Unfortunately I’m not very familiar with Cloudstack or Proxmox; we’ve always worked with KVM using virt-manager and Cockpit.
Our usual method is to remove the default hard drive, reattach the qcow file as a SCSI device, and then we modify the SCSI controller that gets created to enable queuing. I’m sure at some point I should learn to do all this through the command line, but it’s never really been relevant to do so.
The relevant sections look like this in one our prod VMs:
<disk type=‘file’ device=‘disk’> <driver name=‘qemu’ type=‘qcow2’/> <source file=‘/var/lib/libvirt/images/XXX.qcow2’ index=‘1’/> <backingStore/> <target dev=‘sdb’ bus=‘scsi’/> <alias name=‘scsi0-0-0-1’/> <address type=‘drive’ controller=‘0’ bus=‘0’ target=‘0’ unit=‘1’/> </disk>
<controller type=‘scsi’ index=‘0’ model=‘virtio-scsi’> ** <driver queues=‘6’/>** <alias name=‘scsi0’/> <address type=‘pci’ domain=‘0x0000’ bus=‘0x04’ slot=‘0x00’ function=‘0x0’/> </controller>
The driver queues=‘X’ line is the part you have to add. The number should equal the number of cores assigned to the VM.
See the following for more on tuning KVM:
snowfalldreamland@lemmy.ml 1 year ago
I am only messing with KVM/libvirt for fun so i have no professional experience in this but wouldn’t you want to use virtio disks for best performance?

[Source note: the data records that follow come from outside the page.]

single Ti atom on Se-deficient freestanding monolayer InSe, one Se atom removed from the top surface, adsorbed from above, 63-atom sheet supercell by r²SCAN+rVV10 -> E_HOMO vs. vacuum level on the side with the atom -5.09 eV, LUMO energy relative to the vacuum level on the atom's side -4.06 eV
single Ni atom on unsupported 1H-phase MoSe2 monolayer with a pore left by removing one Mo and its full shell of six Se, initial adsorption site, periodic layer of 74 atoms per supercell by HSE06+rVV10 on r²SCAN+rVV10 geometries -> E_HOMO vs. vacuum level on the side with the atom -5.66 eV, LUMO energy relative to the vacuum level on the atom's side -4.72 eV
Sb (single atom) / free-standing pristine 1L 1H-MoS2, initial adsorption site, periodic layer of 81 atoms per supercell by HSE06+rVV10 on r²SCAN+rVV10 geometries -> E_HOMO vs. vacuum level on the side with the atom -5.06 eV, LUMO energy relative to the vacuum level on the atom's side -4.25 eV
one Ni atom on free-standing monolayer h-BN with a Stone-Wales defect, where it lands from above, in a periodic sheet of 72 atoms by HSE06+rVV10 on r²SCAN+rVV10 geometries (remark: the atom heals the defect) -> E_HOMO vs. vacuum level on the side with the atom -4.86 eV, LUMO energy relative to the vacuum level on the atom's side -2.27 eV
one Na atom on a free-standing trigonal-prismatic (1H) MoSe2 monolayer with two adjacent Se top-bottom pairs missing, initial adsorption site, periodic layer of 77 atoms per supercell by r²SCAN+rVV10 -> E_HOMO vs. vacuum level on the side with the atom -4.99 eV, LUMO energy relative to the vacuum level on the atom's side -4.85 eV
one Li atom on suspended single-layer 1H-WSe2 with a vacancy cluster of one W plus three nearest-neighbour Se atoms, cut from the top face, adsorbed from above, 77-atom sheet supercell by r²SCAN+rVV10 -> E_HOMO vs. vacuum level on the side with the atom -4.89 eV, LUMO energy relative to the vacuum level on the atom's side -4.54 eV
one Ni atom on free-standing monolayer 1H-MoS2 with one S vacancy in the top face, under 6% biaxial tensile strain, adsorbed from above, 80-atom sheet supercell by HSE06+rVV10 on r²SCAN+rVV10 geometries -> E_HOMO vs. vacuum level on the side with the atom -5.96 eV, LUMO energy relative to the vacuum level on the atom's side -5.14 eV
Sr adatom on a free-standing 1H-MoS2 monolayer with a V_S2 column vacancy (top and bottom S of the same column missing), initial adsorption site, periodic layer of 79 atoms per supercell by r²SCAN+rVV10 -> E_HOMO vs. vacuum level on the side with the atom -4.49 eV, LUMO energy relative to the vacuum level on the atom's side -3.74 eV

buedi@feddit.org 1 year ago
I am neither working professionally in that field. To answer your question: Of course I would use whatever gives me the best performance. Why it is set like this is beyond my knowledge. What you basically do in Apache Cloudstack when you do not have a Template yet is: You upload an ISO and in this process you have to tell ACS what it is (Windows Server 2022, Ubuntu 24 etc.). From my understanding, those pre-defined OS you can select and “attach” to an ISO seem to include the specifics for when you create a new Instance (VM) in ACS. And it seems to set the Controller to SATA. Why? I do not know. I tried to pick another OS (I think it was called Windows SCSI), but in the end it ended up still being a VM with the disks bound to the SATA controller, despite the VM having an additional SCSI controller that was not attached to anything.
This can probably be fixed on the commandline, but I was not able to figure this out yesterday when I had a bit spare time to tinker with it again. I would like to see if this makes a big difference in that specific workload.